Whatever is changed in the industry in the wake of the hepatitis outbreak, the work itself remains.
Trinidad Hernandez, 42, his wife, Maria Mendive, 32, and their son, Guadalupe (15, of course), said they each can gather up to 60 dozen bunches a day, yielding them each about $12. It takes seven or eight hours of concentration to get that many, though there are workers who can do more because they are faster and work more hours. The hardest workers gather up to 110 dozen bunches.
The fact that their green onions end up on plates in U.S. restaurants was news to many of the workers, learned only when the hepatitis outbreak focused attention here.

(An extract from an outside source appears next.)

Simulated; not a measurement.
{"formula": "NaCrSi2O6", "space_group": "C2/c", "property": "relaxed structure and ground state", "method": {"name": "B3LYP", "program": "dft", "in_general": "The crystal is relaxed with density functional theory in a plane-wave PAW code, using B3LYP, a hybrid functional that was fitted to molecules, with a fifth of exact exchange, with spin. DFT starts from a learned potential's guess (PET-MAD or PET-OMat) where that lies near the starting structure, and from the starting structure too where the guess goes far. A few collinear magnetic orders are tried wherever a moment survives, and the relaxation keeps the starting symmetry unless such an order lowers it. All this is at 0 K, for perfectly ordered crystals, without zero-point energy, spin–orbit coupling, a Hubbard U or long-range dispersion forces. Here r²SCAN relaxes each crystal first and searches its magnetic orders. B3LYP then relaxes it again on a coarser k-mesh, and its energy is corrected to the usual mesh by the change that r²SCAN shows between the two. In HSE06, where we tested it, that leaves an error of about 2 meV per atom in an insulator, and up to 20 in a metal. Where both functionals give a crystal no moments and a gap of over 0.15 eV, and r²SCAN shows that the coarser mesh displaces its structure, that is corrected in the same way."}, "values": {"volume_Å3_per_atom": 10.77, "density_g_per_cm3": 3.5, "formation_energy_eV_per_atom": -2.776, "band_gap_eV": 4.87, "least_direct_gap_eV": 5.01, "magnetic_order": "ferromagnetic", "net_spin_moment_μB_per_formula_unit": 3.0, "largest_atomic_spin_moment_μB": 2.43}, "structure": {"cell": {"a": 9.683, "b": 8.78, "c": 5.331, "beta": 108.15}, "sites": [["Na", "4e", 0, 0.2046, 0.25], ["Cr", "4e", 0, 0.5939, 0.25], ["Si", "8f", 0.2072, 0.0906, 0.7628], ["O", "8f", 0.1147, 0.4213, 0.137], ["O", "8f", 0.1379, 0.2565, 0.6989], ["O", "8f", 0.1485, 0.0046, 0.9829]], "relaxed_in": "B3LYP", "starting_structure": "a measured one from the Crystallography Open Database", "before_relaxation": {"space_group": "C2/c", "cell": {"a": 9.572, "b": 8.709, "c": 5.268, "beta": 107.5}, "sites": [["Na", "4e", 0, 0.2001, 0.25], ["Cr", "4e", 0, 0.5923, 0.25], ["Si", "8f", 0.2074, 0.0918, 0.7657], ["O", "8f", 0.1137, 0.4216, 0.1366], ["O", "8f", 0.1395, 0.2589, 0.6967], ["O", "8f", 0.1471, 0.0095, 0.9908]]}}, "measured": ["Measured at an unlisted temperature: a = 9.572 Å, b = 8.709 Å, c = 5.268 Å and β = 107.50° (Origlieri et al., American Mineralogist 88, 1025, 2003; COD 9003044). The relaxed volume is 2.8% larger. In the measured cell, the relaxed fractional coordinates put every atom within 0.07 Å of its measured place."], "notes_on_the_results": {"notes": ["Relaxed NaCrSi₂O₆: space group C2/c, 20 atoms in the primitive cell, 10.77 Å³ per atom, 3.50 g/cm³", "Neighbours: Na has 8 O (6 at 2.37 to 2.42 and 2 at 2.91 Å) [2 more O at 3.45 Å]. Cr has 6 O (2 at 1.95, 2 at 2.02 and 2 at 2.08 Å) [CrO₆ octahedron, angles 80 to 95°]. Si has 4 O (1 at 1.60, 2 at 1.64 and 1 at 1.65 Å) [SiO₄ tetrahedron, angles 105 to 117°]. O1 has 1 Si at 1.64 Å, 2 Cr at 2.02 and 2.08 Å and 1 Na at 2.37 Å. O2 has 1 Si at 1.60 Å, 1 Cr at 1.95 Å (Si–O–Cr 148°) and 1 Na at 2.39 Å. O3 has 2 Si at 1.64 and 1.65 Å (142° apart) and 2 Na at 2.42 and 2.91 Å. The shortest Na–Si distance is 3.01 Å, Si–Si 3.10 Å, Cr–Cr 3.13 Å, Cr–Si 3.19 Å and Na–Cr 3.20 Å.", "Formation energy: −2.776 eV per atom, from bcc Na (space group Im-3m), antiferromagnetic bcc Cr (space group Im-3m), Si (space group Fd-3m) and O₂ molecules.", "Magnetism: undecided, since B3LYP can't rank its best parallel and opposed orders. The results here are for the one that is ferromagnetic, with a net moment of 3.00 μB per formula unit (μ₀M = 0.325 T). The moments within atomic spheres, whose radii are about 0.4 of each atom's shortest bond and so grow with it, are Cr 2.43 μB. r²SCAN searched the magnetic orders from 11 collinear starts, and its best with opposed spins was then relaxed in B3LYP too. In B3LYP that lies 0.1 meV per Cr above parallel spins, which is too little to rank them. In r²SCAN itself, the best order with opposed spins lies 0.3 meV per Cr above parallel spins.", "r²SCAN had relaxed the crystal to 10.50 Å³ per atom.", "Band gap (B3LYP): 4.87 eV, indirect, from the zone-boundary point k = (0.5, 0.5, 0) to a point near k = (0.03, 0, −0.44). Both edges belong to the majority spin. The least direct gap within one spin is 5.01 eV, at the zone-boundary point k = (0.5, 0.5, 0). On this structure r²SCAN's gap is 2.79 eV, and its least direct gap within one spin is 2.87 eV. Here k is in the reciprocal axes of the conventional cell."]}, "run_times": {"this_calculation": ["r²SCAN single point, 7 runs (20 atoms): from 4 s (32 k-points, light settings) to 10 s (32 k-points, spin-polarised) on 4 vCPUs, summing to 48 s.", "r²SCAN single point, 14 runs (spin-polarised): from 5 s (40 atoms, 16 k-points, light settings) to 38 s (40 atoms, 96 k-points) on 16 vCPUs, summing to 3.3 min.", "r²SCAN relaxation (20 atoms, 45 k-points, spin-polarised, 6 steps): 8 s on 16 vCPUs (AMD EPYC).", "B3LYP single point, 2 runs (spin-polarised): 24 s (20 atoms, 32 k-points) and 3.1 min (40 atoms, 16 k-points) on 16 vCPUs (AMD EPYC).", "PBEsol+U single point, 2 runs (spin-polarised): 11 s (20 atoms, 12 k-points) and 20 s (40 atoms, 6 k-points) on 4 vCPUs (Intel Xeon).", "B3LYP single point, 2 runs (spin-polarised): 2.1 min (20 atoms, 32 k-points) and 7.1 min (40 atoms, 16 k-points) on 16 vCPUs (Intel Xeon).", "B3LYP relaxation, 2 runs (spin-polarised): 2.4 min (20 atoms, 32 k-points, 7 steps) and 2.8 min (40 atoms, 16 k-points, 6 steps) on 16 vCPUs (AMD EPYC).", "r²SCAN single point with band energies, 3 runs (20 atoms, 175 k-points, spin-polarised): from 13 s (bands at 68 k-points) to 65 s (bands at 107 k-points) on 16 vCPUs, summing to 97 s.", "B3LYP single point with band energies (20 atoms, 36 k-points, bands at 3 k-points, spin-polarised): 29 s on 16 vCPUs (AMD EPYC).", "Together these used 6.3 vCPU-hours."]}}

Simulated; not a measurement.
{"material": "a (110) superlattice of rutile TiO₂ and SnO₂, with 1 and 3 planes of cations in turn, stress-free", "wanted": "its energy against competing phases", "series": ["a (110) superlattice of rutile TiO₂ and SnO₂, stress-free: the number of planes of each changes", "a (110) superlattice of rutile TiO₂ and another oxide, with 1 and 3 planes of cations in turn, stress-free: that oxide changes", "a (hkl) superlattice of rutile TiO₂ and SnO₂, with 1 and 3 planes of cations in turn, stress-free: the layers' plane changes"], "method": "Plane-wave PAW DFT in VASP 6.6.1 (a patched build, r10), at 0 K and without spin, in a neutral periodic cell, Ti₄Sn₁₂O₃₂. It has a cutoff of 600 eV, mostly the GW potentials, a correction for Pulay stress, and 6 k-points, moved a quarter of a step off Γ. The learned potential PET-MAD searched for distortions from 34 shaken starts, and PBEsol relaxed its lowest 3 minima and went on from the lowest. Each functional relaxed the atoms and the lattice itself, and went on downhill wherever a vibration at Γ was unstable, alone or with a strain, whose stiffness was taken from the learned potential. So only distortions with this cell's period were tried. Each other phase has its own search and relaxations, in a cell and on a k-mesh of its own. HSE06's energies are for the r²SCAN+rVV10 structures, as PBEsol's on a fine k-mesh plus the hybrid's change from it on a coarse one.", "definitions": "A formula unit is that of the undoped host, TiO₂, with its share of any added or missing atoms. Energies have no zero-point or thermal part, and no surfaces. A cell's framework is the bonds of the cations on Ti's sites, up to 1.3 times each one's mean length. The cell counts as its phase while it keeps most of the ideal framework's bonds, gains few others, and keeps roughly its shape, so it may be tilted, distorted, or rebuilt around a dopant. Coordinations are Hoppe's effective ones. Other compounds of these elements, which weren't tried, may lie lower.", "known_errors": ["Against measurements, where the first method is judged by marks that were set beforehand.", "The enthalpy from undoped rutile to anatase, brookite and α-PbO₂-type TiO₂, in r²SCAN+rVV10, PBEsol, the LDA and HSE06: 3 changes are off by 169%, 287%, 240% and 305% of their mean size (mark 50%); the sign is right in 0, 0, 0 and 0 of 3 (mark 100%). That misses.", "No superlattice has a check against measurements.", "No energy of splitting has a check against measurements.", "In four cases, finer k-meshes moved these energies by up to 1.5 meV per formula unit (6% of that difference), and HSE06's by up to 4 meV (1% of that one)."], "a_formula_unit_could_split_into": {"rutile TiO₂": 0.25, "rutile SnO₂": 0.75}, "its energy over the compounds into which it could split, in meV per formula unit": {"r²SCAN+rVV10": 60.2, "PBEsol": 61.4, "LDA": 70.6, "HSE06": 55.7, "methods_agree_on_the_sign": "yes"}, "each_phase_in_r²SCAN+rVV10": {"rutile": {"space_group": "Pm", "a_b_c_A": [4.722, 4.722, 3.145], "volume_per_formula_unit_A3": 35.06, "mean_bond_A_and_coordination": {"Ti": [1.948, 5.1], "Sn": [2.051, 6.0]}, "framework's_bonds": {"ideal": 96, "lost": 0, "new": 0}, "largest_shift_from_an_ideal_site_A": 0.23, "HSE06_gap_eV": 3.31}, "rutile TiO₂": {"space_group": "P4_2/mnm", "a_b_c_A": [4.584, 4.584, 2.951], "volume_per_formula_unit_A3": 31.0, "mean_bond_A_and_coordination": {"Ti": [1.954, 6.0]}, "framework's_bonds": {"ideal": 48, "lost": 0, "new": 0}, "largest_shift_from_an_ideal_site_A": 0.0, "HSE06_gap_eV": 3.4}, "rutile SnO₂": {"space_group": "P4_2/mnm", "a_b_c_A": [4.747, 4.747, 3.201], "volume_per_formula_unit_A3": 36.07, "mean_bond_A_and_coordination": {"Sn": [2.061, 6.0]}, "framework's_bonds": {"ideal": 48, "lost": 0, "new": 0}, "largest_shift_from_an_ideal_site_A": 0.01, "HSE06_gap_eV": 2.91}}, "run_times": ["a search with the learned potential PET-MAD, 3 runs (24 to 48 atoms): 56 to 201 s each on 16 vCPUs (AMD EPYC, Intel Xeon).", "PBEsol relaxation in VASP, 6 runs (48 atoms): 548 to 1,272 s each on 32 vCPUs (AMD EPYC).", "PBEsol forces on displaced atoms in VASP, 6 runs (48 atoms): 2,114 to 3,623 s each on 32 vCPUs (AMD EPYC, Intel Xeon).", "r²SCAN+rVV10 relaxation in VASP, 2 runs (48 atoms): 1,343 to 2,474 s each on 32 vCPUs (AMD EPYC).", "PBEsol permittivity and Born charges by perturbation theory in VASP, 2 runs (48 atoms): 3,801 to 5,328 s each on 32 vCPUs (AMD EPYC).", "r²SCAN+rVV10 forces on displaced atoms in VASP, 6 runs (48 atoms): 1,230 to 2,661 s each on 32 vCPUs (AMD EPYC, Intel Xeon).", "r²SCAN+rVV10 relaxation under constant forces in VASP (48 atoms): 2,238 s on 32 vCPUs (AMD EPYC).", "r²SCAN+rVV10 levels on a fine mesh in VASP (48 atoms): 1,047 s on 32 vCPUs (AMD EPYC).", "PBEsol relaxation under constant forces in VASP (48 atoms): 1,192 s on 32 vCPUs (AMD EPYC).", "PBEsol levels on a fine mesh in VASP, 2 runs (48 atoms): 723 to 765 s each on 32 vCPUs (AMD EPYC).", "LDA relaxation in VASP (48 atoms): 1,254 s on 32 vCPUs (AMD EPYC).", "LDA forces on displaced atoms in VASP, 3 runs (48 atoms): 823 to 2,203 s each on 32 vCPUs (AMD EPYC, Intel Xeon).", "LDA permittivity and Born charges by perturbation theory in VASP (48 atoms): 3,501 s on 32 vCPUs (AMD EPYC).", "LDA relaxation under constant forces in VASP (48 atoms): 794 s on 32 vCPUs (AMD EPYC).", "LDA levels on a fine mesh in VASP (48 atoms): 532 s on 32 vCPUs (AMD EPYC).", "HSE06 single point in VASP, 3 runs (24 to 48 atoms): 648 to 2,015 s each on 32 vCPUs (AMD EPYC, Intel Xeon).", "dielectric-dependent hybrid single point in VASP (48 atoms): 1,096 s on 32 vCPUs (AMD EPYC).", "PBEsol relaxation in VASP, 6 runs (24 atoms): 154 to 585 s each on 16 vCPUs (AMD EPYC, Intel Xeon).", "PBEsol forces on displaced atoms in VASP, 9 runs (24 atoms): 512 to 931 s each on 16 vCPUs (AMD EPYC, Intel Xeon).", "r²SCAN+rVV10 relaxation in VASP, 3 runs (24 atoms): 811 to 1,492 s each on 16 vCPUs (AMD EPYC).", "PBEsol permittivity and Born charges by perturbation theory in VASP, 2 runs (24 atoms): 1,226 to 1,533 s each on 16 vCPUs (AMD EPYC).", "r²SCAN+rVV10 forces on displaced atoms in VASP, 4 runs (24 atoms): 730 to 854 s each on 16 vCPUs (Intel Xeon).", "LDA relaxation in VASP, 2 runs (24 atoms): 320 to 877 s each on 16 vCPUs (AMD EPYC).", "LDA forces on displaced atoms in VASP, 2 runs (24 atoms): 286 to 532 s each on 16 vCPUs (AMD EPYC, Intel Xeon).", "PBEsol levels on a fine mesh in VASP, 2 runs (24 atoms): 229 to 295 s each on 16 vCPUs (AMD EPYC, Intel Xeon)."]}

"Everybody is talking about it, yes," said Vidales. "Here many depend only on green onions for their livelihood." He works in construction during off months, but there is not enough work to keep him employed all year, he said.
The company could plant the fields in something else, but most crops are less labor intensive than the onions. "They would need fewer people."
People would most likely look for work further away, or try to get jobs in the factories along the U.S.-Mexico border, he said. There is nothing they can do about the catastrophe in the green onion industry.
"Here the people aren't in a position to make any demands, or do anything about that," he said. So they continue the routine, flying through the onions, waiting for the end of the day when the trucks will take them to their "ejidos," tiny groups of houses. Vidales owns his house; many other workers rent theirs, sometimes from the same company that employs them.
At home, Estela makes the "comida," the main meal of the day.
No green onions.
"How could you want to eat them after gathering them all day?" said Vidales.